You start out in a completely randomly generated world, filled with natural terrain ranging from mountains to complex cavern systems, and you’re completely empty-handed. Your first tasks will be to collect some basic building materials like wood and stone, with which you’ll then build tools and start mining for more. You’ll want to have a basic home set up before the first-night hits, as the game randomly spawns monsters (zombies, skeletons and others) in dark areas – which include the entire world during the night, and all of the caverns regardless of the time of day.
After you’ve progressed enough, you’ll find yourself digging deeper and deeper underground, creating mine shafts and carving tunnels to get access to the rarer metals like iron and gold. Eventually, you’ll start making weapons and armour, too, which will allow you to defend yourself against monsters and explore the deepest caverns in the game, which are usually filled with treasures and rich strains of valuable materials.

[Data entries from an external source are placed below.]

First-principles data

## rhombohedral CoAg (No. 166), (112̄0) face, d_slab = 8.1 Å
GGA-PBE results
DOS within ~0.2 eV of EF: 1.114 states/eV per atom
spin polarization P close to the Fermi level: -67.95 %
max. atomic spin moment ms: 1.851 μ_B

## rhombohedral In₂O₃, (0001) face, d_slab = 9.7 Å
GGA-PBEsol results
CBM depth below vacuum: 5.17 eV
measured: In2O3 (Ia-3): electron affinity = 4.45 eV

## perovskite BaZrS3 (Pnma), (001) surface, 10.4 Å film
GGA-PBEsol results
surface energy: 0.61 J/m^2

## monoclinic Mg₂Cd₂HgTe₃Se₂ (No. 5)
vdW-DF-cx results
harmonic average of the effective mass of holes over crystal directions: 0.251 m0

## tetragonal ordered K₀.₅Na₀.₅H (No. 123)
PET-OMAD-S (machine-learned potential) results
Debye temperature (elastic): 373.6 K

## GeC, point defect V_C× in a sheet, carbon-rich, 32 atoms/cell
PET-OMat-S (machine-learned potential) results
defect formation enthalpy ΔHf: 1.74 eV

## B1 AgCl
PBE+D3 results
remark: doubtful: it includes the strain energy of another functional's geometry
enthalpy of formation: -0.51 eV per atom
measured: formation enthalpy = -127.1 kJ/mol (chlorargyrite, 298.15 K)

## MoAs2 (C2/m), (100) surface, 15.8 Å film
r²SCAN results
mean nearest-neighbour (NN) spacing: 2.553 Å
distance between the top and bottom atomic planes of the slab: 14.12 Å
smallest interatomic separation: 2.449 Å

## WMo₂S₂Se₄, point defect V_Mo× (next to 6 Se) in a sheet, 27 atoms/cell
GGA-PBE results
distance between the outermost atomic planes: 3.373 Å
mean radial displacement of the defect's first coordination shell (positive outward): -0.024 Å
largest host-atom relaxation distance: 0.083 Å

## InGa5As6 (Cm), (010) surface, 12.4 Å film
GGA-PBE results
E_vac − E_VBM: 4.93 eV

## cubic double perovskite Ba₂YTaO₆, (110) face, d_slab = 6.0 Å
r²SCAN results
surface energy: 1.42 J/m^2

## MgZnTe2 (P3m1), (11-20) surface, 8.8 Å film
HSE06@PBE results
CBM depth below vacuum: 3.01 eV

## monoclinic Cr₃Se₄ (No. 12)
GGA-PBEsol results
a-axis length: 12.94 Å
b-axis lattice constant: 3.591 Å
lattice constant c: 6.302 Å
ρ_calc: 6.022 g/cc
mean nearest-neighbour (NN) spacing: 2.496 Å
angle β between the conventional lattice vectors a and c: 117.3 degrees
measured: b = 3.607 Å (diffraction, on the paper's own axes), density = 5.818 g/cm³ (monoclinic, NiAs-related, X-ray density, X-ray diffraction)

## triclinic Zn₂Sn₂Sb₃P (No. 1)
rSCAN results
remark: doubtful: it includes the strain energy of another functional's geometry
energy relative to the composition-weighted average of ZnSnSb₂ and ZnSnP₂ in their I4̄2d forms: 23.66 meV atom⁻¹

## monoclinic BaTeO₃ (No. 11), (001) face, d_slab = 20.3 Å
HSE06@PBE results
E_vac − E_VBM: 5.96 eV

## triclinic MgGe₂O₅ (No. 2)
rigid-ion Morse (force field) results
B0: 93 GPa

## trigonal In₃GaSe₃S (No. 156), point defect Cd_In (site 1 of 3), ε_biaxial = +3%, strain plane (0001) in the ordered-cell basis, doping level 1/12
PBE+D3(BJ) results
remark: doubtful
net spin magnetic moment per cell: 0.202 μ_B
max. atomic spin moment ms: 0.015 μ_B

## Cs2LiInCl6 (Fm-3m)
MACE-MPA-0 (machine-learned potential) results
mean atomic volume: 28.9 Å^3/atom
measured: Cs2LiInCl6 (R-3m): volume = 28.02 Å³/atom (diffraction)

## tetragonal SnSiTe (No. 129), point defect P_Te, site fraction 1/8
rVV10 results
DOS within ~0.4 eV of EF: 0.476 states/eV per atom

## trigonal ordered Sc₀.₅In₀.₅N (No. 156)
PET-OMat-S (machine-learned potential) results
B0: 128 GPa

## monoclinic La₃YSc₄O₁₂ (No. 6)
HSEsol results
remark: doubtful: it includes the strain energy of another functional's geometry
energy relative to the composition-weighted average of LaScO₃ and YScO₃ in their Pnma forms: 8.529 meV atom⁻¹

## cubic VZn₃ (No. 221)
SevenNet-0 (machine-learned potential) results
enthalpy of formation: -0.04 eV per atom

## SrAl4O7 (C2/c), neutral O interstitial, 24-atom cell
GGA-PBEsol results
largest host-atom relaxation distance: 0.842 Å

## monoclinic YScN₂ (No. 12), point defect Yᵢ×, 32 atoms/cell
GGA-PBE results
largest host-atom relaxation distance: 2.027 Å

Graphics and System Requirements
One thing you’ll surely notice about the game is the low quality of its graphics – everything is very pixelated, and the world is built of square blocks. However, you should keep in mind that this is the only way that today’s hardware can realistically handle randomly generated terrain that’s also theoretically infinite (the game keeps generating new areas of the level as you move towards its edges). It does have some visual effects, as best as the engine allows for – such as a realistic day/night cycle.
The system requirements are both high and low – you won’t need a good graphics card to run Minecraft well, so don’t worry about that – but you’ll definitely benefit from having a good processor and a lot of RAM. If you want to enable the maximum draw distance setting, make sure you have a very good CPU to handle the computations – otherwise, you will lag.
The game is continuously updated, and every Friday is known as “mystery update day” when the developer releases an update with hidden surprise features, which are usually discovered by the community in a matter of hours. Also, it has a multiplayer mode where you can freely build without limits (i.e. without having to mine for materials), but bear in mind that others can easily ruin your creations, so don’t get too attached to them.
Minecraft, despite being still in development, has the potential to become an absolute hit – and you should get it now while it’s still cheap, as its developer has stated plans on increasing the price after the game is completed.